Our Corporate Bureau  
Mumbai, Dec 24 : The Indian steel traders need to enhance supply chain initiatives and provide value-added services to customers in order to sustain in the new market scenario where there are no trade barriers, said development commissioner for iron & steel and JPC chairman RK Prasannan at the golden jubilee celebrations of the Steel Chamber of India in Mumbai on Saturday.

"The gap between the producer and trader needs to be bridged. The challenge is not so much to produce but to improve consumption. The traders can go a long way in boosting consumption," Mr Prasannan said. The growth in steel consumption has increased by 11 per cent this year over the previous year. Finished steel production improved from 13 per cent to 19 per cent.

The union minister of steel, Mr BK Tripathy, who inaugurated the function, emphasised: "Steel producers need to expand their sales basket. The traders should establish long term relationships with the producers."

The ministry of steel is formulating a national steel policy which will endeavour to identify efforts that are to be made to take the industry at a global level.

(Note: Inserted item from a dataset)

Compound, Symmetry, Case, Theory, Result
K2LaZr2ScO8, P-421m, at 300 K, ML-DFT-r2SCAN, isotopically pure κ_ph 3.03 W/(m K)
zinc silicon phosphide (ZnSiP2), P-1, T = 300 K, ML-DFT-r2SCAN, isotopically pure κ_ph 19.2 W/(m K)
Ca5Ge2N6, Pbam, T = 300 K, ML-DFT-r2SCAN, isotopically pure κ_ph 3.23 W/(m K)
Zn4BaSe4S, R3m, temperature: 300, ML-DFT-r2SCAN, "isotropic average of the lattice thermal conductivity tensor at room temperature without isotopic disorder (phonon Boltzmann equation, r2SCAN meta-GGA) 3.3 W/(m K)"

The move is aimed at increasing the consumption of steel in India. Essar Steel managing director Jatin Mehra said: "Consolidation is taking place in the upstream and downstream segments. In the upstream, a major part of the iron ore and coal in the world is being closely controlled by four companies. At the downstream level too, the consumption is controlled by major players in the automobile sector. The steel industry is sandwiched between the two." The challenge for the manufacturer is not to benchmark himself with the best in the country, but with the best in the world, said Mr Mehra. He added, that since the customer is better informed - "he knows what the prices are be it of an Indian manufacturer or American manufacturer" - Indian prices need to competitive with the global price scenario.

Concurring with Mr Prasannan's views, Mr Mehra said that no manufacturer can survive without a proper distribution channel and hence the trader is required to offer value added services.

"Steel will have to penetrate into the rural market to find new applications, and it is the trader who needs to take the initiative in enabling this," he said, adding that it is not the production of steel in the rural areas which is a problem, but its availability. In his opening remarks, The Steel Chamber of India chairman Sampat B Maru said: "Political compulsions have hindered implementation of the government's policies on steel and as a result of this there is a slowdown particularly in the infrastructure sector."

Mr Maru expressed concern over the covert protectionism in the overseas markets which denies access to Indian exporters. In the recent past, progress in export markets has received a serious jolt by a number of anti-dumping cases being brought against Indian manufacturers and traders by the developed market economies, he added.